The downloaded kubeconfig embeds a short-lived token and stops working when the token expires - regenerate it when needed.

***

## Tokens, expiry, and rate limits

* **Short-lived tokens.** Both the exec-plugin token and the embedded kubeconfig token are time-boxed and expire automatically. The response includes an `expires_at`.
* **Rate limited.** Token and kubeconfig minting is rate limited per user; on large fleets prefer the default exec mode (which mints once) over `--embed-token --all` (which mints one token per cluster).
* **Revocable.** An admin can revoke a member's access at any time from [Cluster Access](/guides/cluster-access) (delete the grant, or revoke all). Existing tokens stop working.

***

## API

| Method | Path                                       | Purpose                                                               |
| ------ | ------------------------------------------ | --------------------------------------------------------------------- |
| `POST` | `/api/v1/clusters/{cluster_id}/k8s-token`  | Mint a short-lived token (used by the kubectl exec credential plugin) |
| `POST` | `/api/v1/clusters/{cluster_id}/kubeconfig` | Generate a complete kubeconfig document                               |
| `*`    | `/api/v1/clusters/{cluster_id}/k8s/...`    | The Kubernetes API proxy endpoint your kubeconfig targets             |

These are the **token-authenticated user-API** paths the CLI uses.

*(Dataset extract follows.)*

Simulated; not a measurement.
{"material": "amorphous Ta₈₉Hf₁₁ oxide", "nominal_atomic_percent": {"Hf": 3.19, "O": 70.97, "Ta": 25.83}, "how_its_cells_were_made": "The learned potential PET-MAD-S 1.6 cooled 6 melts of about 100 atoms (starting temperature 3800 to 4500 K) at 84 to 99 K/ps, with its pressure corrected to DFT's, to 45% of their starting temperature, and then to 300 K in a few ps. VASP, in r²SCAN+rVV10 without spin, then relaxed each glass's atoms and volume at 0 K. Springs kept the hot anions from pairing. So fast a quench leaves more disorder than a real glass has, and the composition may really crystallise or unmix.", "cell": "Number 3 of 6. One cell's values scatter about the glass's.", "atoms_in_the_cell": {"Hf": 3, "O": 71, "Ta": 26}, "structure": {"method": "A learned potential's quench, last relaxed in r²SCAN+rVV10 by our DFT code.", "cubic_cell_side_angstrom": 11.221, "positions_angstrom": {"Hf": [[2.27, 2.87, 9.18], [9.56, 6.96, 5.95], [9.4, 1.14, 6.46]], "O": [[2.26, 11.2, 1.46], [11.06, 8.39, 2.6], [2.19, 7.53, 9.16], [5.83, 9.52, 6.11], [2.68, 4.23, 3.78], [3.61, 9.41, 4.65], [6.98, 7.22, 1.74], [5.65, 10.53, 2.33], [2.21, 10.21, 8.84], [4.99, 11.11, 8.02], [4.79, 5.2, 2.61], [8.04, 6.79, 4.67], [3.87, 10.19, 10.62], [5.05, 6.26, 4.7], [8.35, 9.58, 3.32], [3.74, 0.67, 3.49], [1.63, 6.2, 2.78], [5.97, 7.13, 6.76], [5.41, 1.93, 1.29], [0.74, 4.15, 5.57], [1.2, 8.98, 6.75], [11.15, 10.71, 10.12], [6.34, 0.49, 4.7], [8.49, 7.08, 7.91], [1.55, 1.32, 10.17], [5.68, 2.32, 9.66], [8.06, 11.05, 6.97], [10.97, 0.29, 7.64], [0.52, 3.01, 8.2], [9.63, 4.95, 6.66], [3.01, 6.35, 0.52], [6.66, 4.48, 4.52], [9.65, 8.4, 10.96], [6.33, 4.79, 8.28], [10.66, 6.17, 4.33], [2.09, 5.36, 7.95], [7.8, 5.03, 2.45], [4.62, 6.55, 9.21], [7.69, 9.85, 0.67], [10.0, 0.29, 4.74], [4.97, 2.71, 4.06], [5.93, 8.65, 9.05], [2.76, 8.67, 2.27], [0.78, 4.2, 1.73], [5.92, 8.2, 3.77], [2.99, 6.91, 5.63], [10.65, 5.54, 9.15], [6.18, 2.0, 6.94], [10.07, 3.73, 3.43], [3.95, 4.1, 9.56], [1.31, 9.04, 0.13], [1.0, 10.43, 3.93], [3.51, 3.54, 0.82], [9.04, 0.65, 10.48], [5.6, 5.27, 0.14], [7.61, 6.67, 10.16], [0.39, 6.55, 0.31], [7.34, 3.6, 0.23], [9.37, 5.5, 0.1], [0.26, 6.64, 6.76], [9.31, 2.12, 8.26], [3.52, 2.22, 7.86], [10.56, 2.94, 10.72], [4.34, 4.23, 6.46], [10.18, 10.7, 1.81], [10.06, 8.78, 5.26], [8.57, 2.62, 5.47], [10.55, 8.41, 8.62], [3.73, 8.52, 7.33], [7.44, 2.06, 2.94], [1.59, 4.5, 10.34]], "Ta": [[11.18, 4.68, 0.1], [0.1, 4.71, 7.32], [8.19, 3.43, 3.84], [3.09, 4.96, 1.92], [5.41, 3.3, 11.2], [9.53, 7.03, 9.61], [4.45, 4.36, 4.64], [10.3, 9.93, 3.8], [6.67, 6.31, 3.58], [9.48, 10.25, 0.2], [5.19, 3.2, 7.95], [0.47, 9.86, 8.21], [7.45, 5.46, 0.56], [6.92, 9.17, 2.29], [6.29, 0.06, 6.5], [6.43, 6.7, 8.45], [5.53, 1.15, 3.04], [3.0, 5.95, 9.84], [4.69, 8.09, 5.48], [1.21, 7.75, 1.59], [2.04, 10.7, 10.92], [2.69, 10.32, 3.23], [2.07, 7.28, 7.17], [0.43, 4.77, 3.78], [4.37, 9.6, 8.83], [10.47, 1.49, 9.53]]}}, "density": {"method": "The volume that VASP's r²SCAN+rVV10 gave after the learned potential's quench.", "known_error": "It was 4% from the measured density (root mean square) in 45 oxide glasses and dense films.", "g_per_cm3": 7.49}, "thermal_conductivity": {"method": "Calculated by the harmonic theory of Allen and Feldman, in r²SCAN+rVV10 without spin, by our plane-wave PAW DFT code. That relaxed the cell's atoms again at its volume, to 0.003 eV/Å, and found its force constants by perturbation theory, at 500 eV and Γ. They were interpolated to 4×4×4 wavevectors, with the long-ranged forces of the Born charges. A mode's diffusivity sums its couplings to the others by the heat flux, and we gave that sum's delta function a Gaussian's standard deviation of 1.1 meV, which is four spacings of the lower half of the modes. The modes have Bose–Einstein statistics, and the structure is frozen at every temperature. Anharmonicity, the long free paths of sound waves, any electrons' heat and a film's interfaces are left out.", "known_error": "It usually reads low, and it failed its check on films. For about 55 bulk oxide glasses at room temperature, it gave a median 0.8 of the measured value, and 0.65 to 1.1 for eight in ten. About a quarter of those were measured as diffusivities, which we multiplied by our own heat capacities. For 19 oxide and nitride films the median was 0.8 too, but that range was 0.5 to 1.6, and it predicted the changes between one laboratory's films no better than assuming none. In–Zn and In–Ga–Zn oxides read 0.45 to 0.75, and no oxide of Hf or Zr could be checked. Other temperatures are nearly unchecked, and the cold values can be much lower still, as Si₃N₄'s was at 100 K.", "at_300_k_w_per_m_k": 0.641, "along_x_y_and_z_at_300_k_w_per_m_k": [0.594, 0.636, 0.693], "by_temperature_w_per_m_k": {"100 K": 0.343, "150 K": 0.457, "200 K": 0.538, "250 K": 0.597, "300 K": 0.641, "400 K": 0.699, "500 K": 0.733, "600 K": 0.755}}, "dielectric_response": {"method": "Perturbation theory in r²SCAN+rVV10 by our DFT code, on a shifted 2×2×2 mesh, with the ions' part from the harmonic modes at Γ. One soft mode can dominate that part in a cell.", "known_error": "These weren't themselves checked against measurements. In 356 oxide cells both constants were a median 2% above those of a method in VASP, whose static constant erred by about 25% against measured oxides. That one was 1.6 to 1.8 times too high for five of nine films with much La or Zr, and only 0.4 to 0.6 of the four highest measured constants, those of Nb₂O₅, SrTa₂O₆, LaLuO₃ and a bismuth borate.", "electronic_dielectric_constant": 4.16, "static_dielectric_constant": 16.5, "mean_born_charges_e": {"Hf": 5.4, "O": -2.44, "Ta": 6.04}}, "run_times": ["r²SCAN+rVV10 relaxation, perturbation theory with a field and Allen–Feldman sums in our DFT code (100 atoms): 742 s on 16 vCPUs (AMD EPYC)."]}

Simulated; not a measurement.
{"formula": "PdAs2O6", "space_group": "Pmna", "property": "relaxed structure and formation energy", "method": {"name": "r²SCAN", "program": "dft", "known_error": "On oxides and halides in our tests, it missed measured formation enthalpies by 0.07 eV per atom and volumes by 1% on average. Its competing phases and elements may have used one too. Put on one zero, their energies agreed within 0.13 meV per atom in nine of ten, but about one magnetic run in fifty ended in another state."}, "notes": ["A learned potential took the relaxation's first steps, and DFT finished it. No distortion of lower symmetry was looked for, except any that an order of spins or orbitals brings, so the crystal may be unstable against one.", "The hull is built from a list of measured and predicted phases of these elements, in the same method. Most of those were relaxed by a learned potential and then loosely by DFT, which in a few left the potential's cell as it was.", "In our tests the cohesive energies of 22 transition metals missed by 0.4 eV per atom on average, and a compound carries its elements' errors in proportion.", "A label such as O1 counts that element's sites, in the structure's order.", "The formation energy is relative to fcc Pd (ferromagnetic in r²SCAN, unlike the real metal; the moments lower that metal by about 10 meV per Pd atom), black As (not its usual form) and O₂ molecules.", "In our tests on compounds of Rh, Ir, Pd, Pt or Au with oxygen or a halogen, the gap in r²SCAN was typically 30 to 50% narrower than HSE06's, which may itself be too wide."], "values": {"formation_energy_eV_per_atom": -1.03, "energy_above_hull_meV_per_atom": 62, "cohesive_energy_eV_per_atom": 4.02, "band_gap_eV": 2.1, "gap_is_direct": false, "least_direct_gap_eV": 2.13, "density_g_per_cm3": 4.35, "volume_Å3_per_atom": 14.94, "magnetic_order": "none", "dimensions_of_bonding": 3, "is_polar": false, "nearest_neighbours_Å": {"As–O": 1.66, "Pd–O": 2.01}, "neighbours": {"Pd": "4 O at 2.01 Å [PdO₄ square]", "As": "4 O (2 at 1.66 and 2 at 1.75 Å) [AsO₄ tetrahedron, angles 105 to 123°]", "O1": "2 As at 1.75 Å (125° apart)", "O2": "1 As at 1.66 Å and 1 Pd at 2.01 Å (As–O–Pd 120°)"}, "lowest_mixture_of_other_formulas": [{"formula": "As2O5", "space_group": "P2_12_12_1", "share_of_atoms": 0.778, "formation_energy_eV_per_atom": -1.209, "structure_is_from": "the Materials Project"}, {"formula": "PdO", "space_group": "P4_2/mmc", "share_of_atoms": 0.222, "formation_energy_eV_per_atom": -0.586, "structure_is_from": "the Materials Project"}], "energy_above_that_mixture_meV_per_atom": 41}, "structure": {"cell": {"a": 13.093, "b": 4.559, "c": 4.506}, "sites": [["Pd", "2a", 0, 0, 0], ["As", "4f", 0.1685, 0.5, 0], ["O", "4g", 0.25, 0.3227, 0.25], ["O", "8i", 0.108, 0.2452, 0.8042]], "relaxed_in": "r²SCAN", "before_relaxation": {"source": "a guess, made by putting other elements into another crystal's structure, and relaxing or resizing it with learned potentials", "space_group": "Pmna", "cell": {"a": 12.903, "b": 4.624, "c": 4.631}, "sites": [["Pd", "2a", 0, 0, 0], ["As", "4f", 0.1689, 0.5, 0], ["O", "4g", 0.25, 0.3284, 0.25], ["O", "8i", 0.1086, 0.2449, 0.8115]]}}, "notes_on_the_results": {"notes": ["Through its 4 O, Pd shares corners with 4 As. Through its 4 O, As shares corners with 2 Pd and 2 As (As–O–As 125°).", "The crystal lies 62 meV per atom above another structure of this formula, one from the Materials Project in space group P-31m. That structure has a formation energy of −1.092 eV per atom and 10.6 Å³ per atom, and is listed with 9 atoms in its primitive cell. On its own mesh of k-points, that structure's gap is 1.9 eV in r²SCAN (a full calculation may find another magnetic order, and a gap that differs by about 1 eV). The Materials Project or the COD lists a sample in that space group.", "The relaxed crystal is itself among the listed phases, one built by analogy with a form of PdP₂O₆.", "No moments survive from a start with parallel spins.", "The band gap is indirect, from the zone-boundary point k = (0.5, 0.5, 0.5) to a point near k = (0, 0.38, 0). The least direct gap lies at the zone-boundary point k = (0, 0.5, 0). Here k is in the reciprocal axes of the conventional cell."]}, "run_times": {"relaxation_and_ground_state": ["The learned potential PET-MAD, first guess at the structure, which DFT may not use (18 atoms): 12 s on 4 vCPUs (AMD EPYC).", "r²SCAN single point, 2 runs (18 atoms): 20 s (128 k-points) and 22 s (32 k-points, spin-polarised) on 4 vCPUs (AMD EPYC).", "r²SCAN relaxation (18 atoms, 32 k-points, 6 steps): 24 s on 4 vCPUs (AMD EPYC).", "r²SCAN single point with band energies (18 atoms, 32 k-points, bands at 69 k-points): 9 s on 16 vCPUs (AMD EPYC).", "r²SCAN single point with band energies (18 atoms, 32 k-points, bands at 22 k-points): 18 s on 4 vCPUs (AMD EPYC).", "Together these used 8.8 vCPU-minutes."]}}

The portal manages the same access through session-authenticated endpoints under `/org/clusters/{cluster_id}/access/...` - see the [Cluster Access API table](/guides/cluster-access#api).

The proxy requires the access gateway to be enabled; when it isn't, these endpoints return `404`. See [Cluster Access](/guides/cluster-access) for grants and the [CLI reference](/integrations/ankra-cli) for the full command set.